February 28, 2008
I spent the afternoon with Mary Etta yesterday. We sat on her back porch and watched the snowflakes fly and talked about everything and nothing. She wanted to talk about her eulogy and funeral. So we found her blue folder that holds her important words and began to talk about her final poem, the poem of her funeral. We began at the beginning place for us both, our Bibles. A search turned up several forms of our holy book and we looked up the passages she has marked.
We read First Corinthians 13 and Matthew 5 from the inclusive language New Testament, the love passage and the Beatitudes. But I found the Psalm and Isaiah readings in Mary Etta’s NSRV Bible. As the pages fell freely while I turned to these ancient texts, I saw where Mary Etta’s hand had marked her Bible with brackets and underlining. I could see the dance of her soul as I turned the pages of that book All the important words of faith and belief and hope and assurance and grief and anger and loss were marked so that I could follow the road map to God that Mary Etta has created in her Bible.
I needed those words of faith yesterday from the Bible and from Mary Etta. I have two friends walking through the valley of death now. One friend is dying surrounded by her sons and one friend is bringing her son home to die. Mary Etta and I remembered how our southern farm families used to quote the phrase "In the midst of life, there is death." And Mary Etta and I know the reversal of that phrase is equally true, "In the midst of death, there is life."
Blessed are those who mourn for they shall be comforted.
Comfort, comfort my people, says your God.
Restore us O God; let your face shine that we might be saved.
Now I know in part; then I shall understand fully, even as I have been fully understood.
So faith, hope, love abide, these three; but the greatest of these is love.

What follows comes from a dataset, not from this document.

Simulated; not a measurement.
{"formula": "La3Au4Ge4", "space_group": "Immm", "property": "surface energy and work function", "of": {"face": "(0 0 1)", "terminations": ["La, with 2 Au at 0.46 Å beneath it as cut", "LaGe2, with La at 1.98 Å beneath it as cut"]}, "method": {"name": "r²SCAN on a slab", "program": "dft", "known_error": "In our r²SCAN tests, work functions were 0.2 eV too low on average and up to 0.7 (37 faces of 16 crystals), and five elements' mean surface energies within 21% of measurement; compounds' are untested."}, "notes": ["The surface stress is rough: in our test on one face of a metal, it went from 0.8 to 1.9 N/m with the mesh and the thickness.", "The cut breaks 15.4 La–Ge (3.26 to 3.27 Å), 12.3 La–Au (3.61 Å), 6.2 Au–Ge (2.61 Å) and 3.1 La–La (3.95 Å) bonds per nm², for the two new faces together.", "The slab's two sides differ, so its energy and stress are their means, and any pair of numbers is in the order of the terminations.", "The slab is bare and stoichiometric. A learned potential (PET-OMat) chose its cut and starting positions, from which r²SCAN relaxed it, with its middle held. A reconstruction may have been missed, and no other thickness was tried.", "The values leave out spin–orbit coupling."], "caution": "The crystal's structure or ground state is in some doubt; see the notes after the results.", "values": {"mean_surface_energy_J_per_m2": 1.11, "work_function_eV": [2.67, 3.99], "mean_tensile_surface_stress_averaged_over_directions_N_per_m": 1.5, "outer_atoms_move_out_from_slab_middle_A": [{"La": -0.06}, {"Ge": 0.07, "La": -0.1}]}, "structure": {"cell": {"a": 4.539, "b": 7.157, "c": 14.991}, "sites": [["La", "2a", 0, 0, 0], ["La", "4j", 0.5, 0, 0.3682], ["Au", "8l", 0, 0.3056, 0.3372], ["Ge", "4h", 0, 0.1784, 0.5], ["Ge", "4i", 0, 0, 0.2173]], "relaxed_in": "r²SCAN", "starting_structure": "a guess, made by putting other elements into a known structure and scaling its cell", "slab": {"atoms": 22, "thickness_A": 15.0, "surface_cell": {"a": 4.54, "b": 7.16, "gamma": 90.0}}}, "ground_state": {"method": "r²SCAN", "program": "dft", "energy_above_hull_meV_per_atom": 41, "magnetic_order": "none"}, "notes_on_the_results": {"notes": ["Another cut of this face gives 1.15 J/m², as the mean of its two sides.", "The remaining notes are on the crystal's structure and ground state.", "The crystal lies 41 meV per atom above another structure of this formula, one from Alexandria in space group C2/m."]}, "run_times": {"this_property": ["The learned potential PET-OMat, first guess at the structure, which DFT may not use (11 atoms): 11 s on 4 vCPUs (AMD EPYC).", "The learned potential PET-OMat, screening and relaxations of candidate slabs, 3 runs (at most 112 atoms): from 64 s (1 face) to 5.6 min (13 faces) on 16 vCPUs, summing to 10 min.", "r²SCAN relaxation in a fixed cell, 4 runs (cell with vacuum): from 6.5 min (22 atoms, 48 k-points, 4 steps) to 23 min (55 atoms, 18 k-points, 8 steps) on 16 vCPUs (AMD EPYC), summing to 70 min.", "r²SCAN single point, 8 runs: from 86 s (11 atoms, 864 k-points) to 9.3 min (55 atoms, 32 k-points, cell with vacuum) on 16 vCPUs, summing to 33 min.", "Together these used 30 vCPU-hours.", "These runs were for 4 cuts of its faces together."]}}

So I will play the prelude for Mary Etta’s final party. She wants our favorite old hymns, the ones with bounce. I will play the old time rhythms, crying and laughing appropriately as Mary Etta has instructed me, giving thanks for life and death and life again. It will be my gift to Mary Etta, who springs from the same southern rural root stock that gave birth to me. Sister Mary Etta, thank you for being the face of God for me while sitting on the porch yesterday watching the snowflakes fly.